I recently read about a fellow expat who, despite having lived in Orinda five times longer than I have, still feels that she is regarded as a foreigner. Whilst in no way wishing to belittle her sentiments, I'd like to reassure Orindans - with just one exception - that my own experience has always been entirely different.
I first moved to the U.S. in the mid-70s, three days after my wedding (my husband, already working in Detroit, had told his employers he had a dentist appointment around the Fourth of July . but hopped onto a London-bound plane instead).
America was a different country back in 1975 - the dust was still settling from the fall of Saigon, the grass on the White House South Lawn, flattened by Nixon's departing helicopter the previous August, had finally sprung back, and beach attendance all across the U.S., after the release of "Jaws," had plummeted to unprecedented numbers.
Americans were delighted with these young English newlyweds who had suddenly turned up in their midst.
My Michigan years found me hovering at many a deli counter while I listened to some man 30 years my senior waxing lyrical about his escapades in wartime England. We met their kind again on flights home to England as they rampaged up and down the aisle, thrilled as kids to be going back to military reunions. I hope that all those faraway places with strange sounding names were every bit as good as they remembered. And that not too many of their buddies were missing.

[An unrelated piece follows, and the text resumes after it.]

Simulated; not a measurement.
{"formula": "SiC", "space_group": "R3m", "property": "refractive index and optical absorption", "method": {"name": "r²SCAN by independent particles, moved to HSE06's gap, without excitons, local fields, phonons or spin–orbit coupling", "program": "dft", "known_error": "In our tests on 54 crystals with direct gaps over 1.2 eV, it missed the refractive index measured below the gap by 3% on average, while Abbe numbers were about a quarter too high, and absorption near the edge was often only half the measured."}, "notes": ["The onsets share the error of HSE06's gap. In our tests on 150 semiconductors to which it gave 1 to 4 eV, HSE06 missed the measured gap by 0.3 eV on average, and was up to about 1 eV too narrow in ionic ones.", "Coordinates of k are in the reciprocal axes of the conventional cell.", "The remaining notes are on the crystal's structure and ground state.", "The gap in r²SCAN is typically 20 to 30% too narrow, by our tests."], "caution": "The crystal's structure or ground state is in some doubt; see the notes after the results.", "structure": {"cell": {"a": 3.078, "c": 128.413}, "sites": [["Si", "3a", 0, 0, 0], ["Si", "3a", 0, 0, 0.0392], ["Si", "3a", 0, 0, 0.0785], ["Si", "3a", 0, 0, 0.1569], ["Si", "3a", 0, 0, 0.1961], ["Si", "3a", 0, 0, 0.2745], ["Si", "3a", 0, 0, 0.3137], ["Si", "3a", 0, 0, 0.3922], ["Si", "3a", 0, 0, 0.451], ["Si", "3a", 0, 0, 0.5098], ["Si", "3a", 0, 0, 0.5686], ["Si", "3a", 0, 0, 0.6275], ["Si", "3a", 0, 0, 0.6863], ["Si", "3a", 0, 0, 0.7647], ["Si", "3a", 0, 0, 0.804], ["Si", "3a", 0, 0, 0.8824], ["Si", "3a", 0, 0, 0.9216], ["C", "3a", 0, 0, 0.0147], ["C", "3a", 0, 0, 0.0539], ["C", "3a", 0, 0, 0.0932], ["C", "3a", 0, 0, 0.1716], ["C", "3a", 0, 0, 0.2108], ["C", "3a", 0, 0, 0.2892], ["C", "3a", 0, 0, 0.3285], ["C", "3a", 0, 0, 0.4069], ["C", "3a", 0, 0, 0.4658], ["C", "3a", 0, 0, 0.5246], ["C", "3a", 0, 0, 0.5834], ["C", "3a", 0, 0, 0.6422], ["C", "3a", 0, 0, 0.701], ["C", "3a", 0, 0, 0.7794], ["C", "3a", 0, 0, 0.8187], ["C", "3a", 0, 0, 0.8971], ["C", "3a", 0, 0, 0.9363]], "relaxed_in": "r²SCAN", "starting_structure": "a calculated one from the Materials Project"}, "values": {"refractive_index_at_long_wavelengths": 2.5, "electronic_permittivity": 6.24, "refractive_index_at_589_nm": 2.57, "refractive_index_at_589_nm_by_polarisation": {"across c": 2.55, "along c": 2.6}, "birefringence_at_long_wavelengths": 0.035, "birefringence_at_589_nm": 0.042, "abbe_number": 31, "onset_of_direct_absorption_at_1_per_μm_eV": 4.63, "onset_above_band_gap_eV": 1.74, "onset_of_direct_absorption_at_10_per_μm_eV": 5.41, "direct_absorption_at_589_nm_per_μm": 0, "efficiency_of_an_ideal_solar_cell_0.5_μm_thick_by_direct_absorption_percent": 0.0}, "measured": ["Measured on SiC (α): electronic permittivity 6.7 (from n squared).", "Measured on SiC (3C, F-43m): electronic permittivity 6.38 (298 K).", "Measured on SiC (phase not stated): electronic permittivity 6.7 (approximate).", "Measured on SiC (phase not stated): refractive index 2.65 (visible).", "Measured on SiC (P63mc): refractive index 2.6295 (at 601.6 nm, in the basal plane, 300 K, Cauchy fit to Powell's minimum-deviation data).", "Measured on SiC (α, P63mc): refractive index 2.667 (single crystal, at 671 nm, along c).", "Measured on SiC (wurtzite, P63mc): refractive index 2.648 (at 589.5 nm).", "Measured on SiC (phase not stated): refractive index 2.68 (at 496 nm, in the basal plane).", "Measured on SiC (4H, P63mc): refractive index 2.712 (along c).", "Measured on SiC (phase not stated): refractive index 2.654.", "Measured on SiC (6H, P63mc): refractive index 2.65 (at 620 nm, in the basal plane, 293 K).", "Measured on SiC (moissanite, P63mc): refractive index 2.654 (single crystal, at 755 nm, along c).", "Measured on SiC (moissanite, P63mc): size of the birefringence 0.043 (synthetic).", "Measured on SiC (phase not stated): size of the birefringence 0.043 (single crystal, at 589 nm).", "Measured on SiC (α (4H or 6H)): size of the birefringence 0.043 (single crystal, at 589 nm)."], "ground_state": {"method": "r²SCAN", "program": "dft", "energy_above_hull_meV_per_atom": 0, "magnetic_order": "none"}, "notes_on_the_results": {"notes": ["Every transition is moved up by 0.58 eV, which makes the least direct gap 4.10 eV, as in HSE06. The band gap in HSE06 is 2.89 eV, and without phonons nothing is absorbed between the two.", "The transition across r²SCAN's least direct gap, at the zone-boundary point k = (0.5, 0, 0.5), is forbidden or nearly so: its Kane energy 2|p|²/m is under 0.01 eV. The first transition at that point whose mean Kane energy is 1 eV or more lies 0.58 eV higher.", "Direct absorption that is under 1 per μm, but can still matter in a thick piece, begins at the least direct gap of 4.10 eV.", "The polarisations' onsets lie close together: their spread, from where one reaches 1 per μm to where all do, is 0.05 eV.", "Up to 11 eV, the mean ε₂, smoothed, has peaks of 17 at 8.1 eV and 14 at 9.4 eV.", "Sunlight (AM1.5G) offers 2.5 mA/cm² above the band gap of 2.89 eV, of which a film 500 nm thick on a mirror, with no reflection at its front, absorbs 0.0 by direct transitions. With only the radiative loss of a perfect absorber with that gap, a film's efficiency would be 0.0%. With so indirect a gap a real film also absorbs with a phonon's help, as silicon does, and could be far more efficient.", "The remaining notes are on the crystal's structure and ground state.", "One structure of this formula that might lie lower, SiC (a second form in space group R3m, with 98 atoms in its primitive cell), went uncalculated, so the energy above the hull may be too low."]}, "run_times": {"this_property": ["HSE06 single point with band energies (34 atoms, 64 k-points, bands at 2 k-points): 67 s on 16 vCPUs (AMD EPYC).", "r²SCAN single point with independent-particle optics, 2 runs (34 atoms, 100 k-points): 17 s (1 k-point for the optics, 53 empty bands) and 6.3 min (85 empty bands) on 16 vCPUs (AMD EPYC).", "Together these used 2.1 vCPU-hours."]}}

Michiganders who'd never met any Brits used to ask us to "say something English" and we'd always reply (in magisterial tones) "this is the 9 o'clock news." Their questions were so unvaried that we joked we should hold up boards with phrases already printed on them, like "I'm from Surrey, he's from Yorkshire," "since 1975," and "yes, we love it here."
Almost 50 years after leaving Britain, I still have the accent, despite having lived in several other countries along the way. And maybe that's not such a bad thing since I've been told that anyone with an English accent appears at least 25% more intelligent than your average American. Not true!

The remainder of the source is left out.